At Cheltenham’s November fixture meeting, Emmet Mullins won the Greatwood Hurdle with The Shunter and there seems little question of Emmet’s Uncle Willie becoming champion trainer yet again at the forthcoming Festival. At the 2020 event, the last big race meeting most of us were able to attend, the Irish won 17 of the 28 races with 14 of them shared by Willie and his biggest Irish rival Gordon Elliott. More sobering figures leapt out at me from the Racing Post this week: four of the past five winners of the Gold Cup and of the Ryanair Chase were trained in Ireland and five of the past six winners of the Marsh Novices’ Chase too. Underlining future potential, the Irish had a 1-2-3 in that race last March.
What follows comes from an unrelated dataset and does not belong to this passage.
Properties predicted by machine learning (not simulated directly):

At the ML-r2SCAN level, silver nickel silicide (AgNiSi) (space group P41, #76) shows a vibrational free energy at 50 K of 36.3 meV atom⁻¹.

Ireland boasts the ante-post favourites this year for the Gold Cup (the hat trick-seeking Al Boum Photo), the Champion Hurdle (Honeysuckle), the Queen Mother Champion Chase (Chacun Pour Soi), the Ryanair Chase (Allaho), the Marsh Novices’ Chase (Envoi Allen), the Brown Advisory Novices’ Chase (Monkfish), the Supreme Novices’ Hurdle (Appreciate It), the Triumph Hurdle (Zanahiyr), the Mares’ Hurdle (Concertista) and the Champion Bumper (Kilcruit), the vast bulk of them trained by Willie Mullins. Of the key races, only the Arkle Chase, with Nicky Henderson’s Shishkin shading ahead of Willie’s Energumene, and the Stayers’ Hurdle, with Emma Lavelle’s Paisley Park seeking a repeat of his 2019 victory, have English-trained favourites.
To the Irish racing is lifeblood and a crucial currency. There was chariot racing on the Curragh as early as 110 BC, horse-racing in Galway in the 13th century. In 1673 Sir William Temple wrote to Charles II noting: ‘Horses in Ireland are a drug… We see horses bred of excellent shape and vigour and size so as to reach great prices at home and encourage strangers to find the market here.’ Ireland has more thoroughbreds and more racecourses per head of population than anywhere. Whether the Cheltenham Festival has come to dominate jump racing in Britain to an unhealthy extent is currently much debated but to the Irish there is no question that the true test of their jumping horses’ worth is to send them to Gloucestershire in March to take on the best opposition the Old Enemy can muster and to win.
The fearsome way Irish punters support their favourites is as much about patriotism as profit, typified for me by the Irish punter who one year won a small fortune on Irish runners over the first two days, enough to pay off the mortgage on his house, and then lost it all when Danoli, to the Irish ‘the people’s horse’, took a fall. He shrugged off disaster with the reflection: ‘Well, to be sure it’s only a small house anyway.’
What a tragedy it is that we won’t all be at this year’s Festival to share a Guinness or two and watch them in action.